The objectives in the strategic role of cost allocation area as follows- 1. To evaluate the cost efficiency of the departments and the profitability of products for the preparation of financial statements and tax compliances. The evaluation would require the determination of the accurate product and departmental costs. 2. Motivation of the Managers for achievement of the Top Management Goals. 3. To reward the managers with incentives for making decisions appropriate for achieving goals of the Management. 4. To ensure that the rewards to the managers are fair for the efforts and effectiveness in the decisions taken by them.

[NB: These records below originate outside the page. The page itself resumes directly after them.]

Machine-learning estimates, not calculations

{"compound": "body-centered cubic Na(110) on rhombohedral NiS(02-21)", "method": "ML-r²SCAN+rVV10", "work of separation [J/m²]": 1.77}
{"compound": "Pm-3m SmRh(110) on P4/mmm MnAl(001)", "method": "ML-r²SCAN+rVV10", "work of separation [J/m²]": 3.03}
{"compound": "β-Co(111) on rhombohedral BaTiF6(10-10)", "method": "ML-r²SCAN+rVV10", "remark": "this method failed a lab check: work of separation", "work of separation [J/m²]": 0.32}
{"compound": "Pnma PtGe(101) on Pnma BaCu2Se2(100)", "method": "ML-r²SCAN+rVV10", "remark": "this method failed a lab check: work of separation", "work of separation [J/m²]": 1.61}
{"compound": "hexagonal Pt2B(10-10) on cubic LaB6(111)", "method": "ML-r²SCAN+rVV10", "work of separation [J/m²]": 2.53}
{"compound": "orthorhombic Ir2Si(001) on cubic Nb3Sn(100)", "method": "ML-r²SCAN+rVV10", "work of separation [J/m²]": 4.39}
{"compound": "CuAu(101)/NaCl(110)", "method": "ML-r²SCAN+rVV10", "remark": "this method failed a lab check: a work of adhesion's change between two substrates", "work of separation [J/m²]": 0.48}
{"compound": "Rh(001)/Sr-ended SrVO3(001)", "method": "ML-r²SCAN+rVV10", "remark": "this method has passed no lab check, and failed one on pairs that react", "work of separation [J/m²]": 1.43}
{"compound": "P-3m1 HfS2(0001) on F-43m ZnS(111)B", "method": "ML-r²SCAN+rVV10", "work of separation [J/m²]": 0.32}
{"compound": "hexagonal Ta5N6(0001) on hexagonal WB2(0001)", "method": "ML-r²SCAN+rVV10", "work of separation [J/m²]": 3.51}
{"compound": "body-centered cubic Na(100) on trigonal TiS2(0001)", "method": "ML-r²SCAN+rVV10", "remark": "this method failed a lab check: work of separation", "work of separation [J/m²]": 1.33}
{"compound": "Fm-3m NiSi2(111) on Cmc21 Si2N2O(010)", "method": "ML-r²SCAN+rVV10", "remark": "this method failed a lab check: work of separation", "work of separation [J/m²]": 1.8}
{"compound": "P-3m1 TiS2(0001) on I4/mmm Th2N2Te(101)", "method": "ML-r²SCAN+rVV10", "work of separation [J/m²]": 0.91}
{"compound": "Pm-3m SmRh(111) on I4/mmm Ba3In2O6(001)", "method": "ML-r²SCAN+rVV10", "remark": "this method failed a lab check: work of separation", "work of separation [J/m²]": 1.95}
{"compound": "antifluorite Na2O(110) on tetragonal LaCuOS(001)", "method": "ML-r²SCAN+rVV10", "work of separation [J/m²]": 1.25}
{"compound": "trigonal MgBe2N2(0001) on hexagonal perovskite Ba5Nb4O15(0001)", "method": "ML-r²SCAN+rVV10", "work of separation [J/m²]": 0.87}
{"compound": "fcc Cu(110) on tetragonal YSi2(001)", "method": "ML-r²SCAN+rVV10", "work of separation [J/m²]": 2.91}
{"compound": "cubic CoAl(111) on rhombohedral GeTe(11-20)", "method": "ML-r²SCAN+rVV10", "remark": "this method failed a lab check: work of separation", "work of separation [J/m²]": 3.06}
{"compound": "hexagonal C(0001) on hexagonal Ti2AlC(0001)", "method": "ML-r²SCAN+rVV10", "work of separation [J/m²]": 2.7}
{"compound": "Ia-3 Y2O3(110) on R32 Ga7Te10(01-12)", "method": "ML-r²SCAN+rVV10", "work of separation [J/m²]": 0.83}
{"compound": "P42/nmc HfO2(001) on R-3m NiCl2(0001)", "method": "ML-r²SCAN+rVV10", "work of separation [J/m²]": 0.23}
{"compound": "tetragonal Zr3Te(100) on cubic Fe4N(100)", "method": "ML-r²SCAN+rVV10", "work of separation [J/m²]": 3.32}
{"compound": "hexagonal Zn(0001) on FeSi-type PdGa(110)", "method": "ML-r²SCAN+rVV10", "work of separation [J/m²]": 2.28}
{"compound": "cubic LuNiSb(110) on TiO2(110) [P4_2/mnm]", "method": "ML-r²SCAN+rVV10", "work of separation [J/m²]": 1.74}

Joint Product Costing: Joint product costing refers to the costing of the production process where more than one unit is produced as a result of single manufacturing process. Joint product costing is generally seen in manufacturing industries only. Example of joint product industry is petroleum industry which processes crude oil and it results into gasoline, kerosene, fuel oil etc. Difference between Joint product and by product: 1. Joint products are produced with the same input and have high or similar value whereas; by product have relatively very small value in comparison to the total sales value of the products. 2. Joint products are deliberately produced because they have a very significant high value whereas, by product are produced as a consequence of production process. 3. Joint products have similar economic value, whereas by products economic value is less than the main product. 4. Joint products may be required to further process to be converted into finished goods but by products does not require any further processing as it already has very insignificant value.

Departmental Cost Allocation: Departmental cost allocation refers to the allocation of overhead expenses in the department. This approach recognizes that manufacturing operation is divided into production department and support department. Hence, cost allocation is used to allocate indirect expense between production department and support department. Usage of "Reciprocal" term in departmental cost allocation: As mentioned above departmental cost allocation is done between production department and service department. However, an organization can have more than one service department which receives services from each other. Hence, "reciprocal" term is refers for the flow of service between different service departments of the organization. This flow can be both back and forth. Example of "Reciprocal" flow in service department: Say in an organization there are three service departments as Human resource departments, Maintenance department and other support to production department. Now, HR department gives services to maintenance department and maintenance department will require the service of HR department. Further, other support to production department will require service from both HR and maintenance department. Hence, each service department requires the service of other department as well.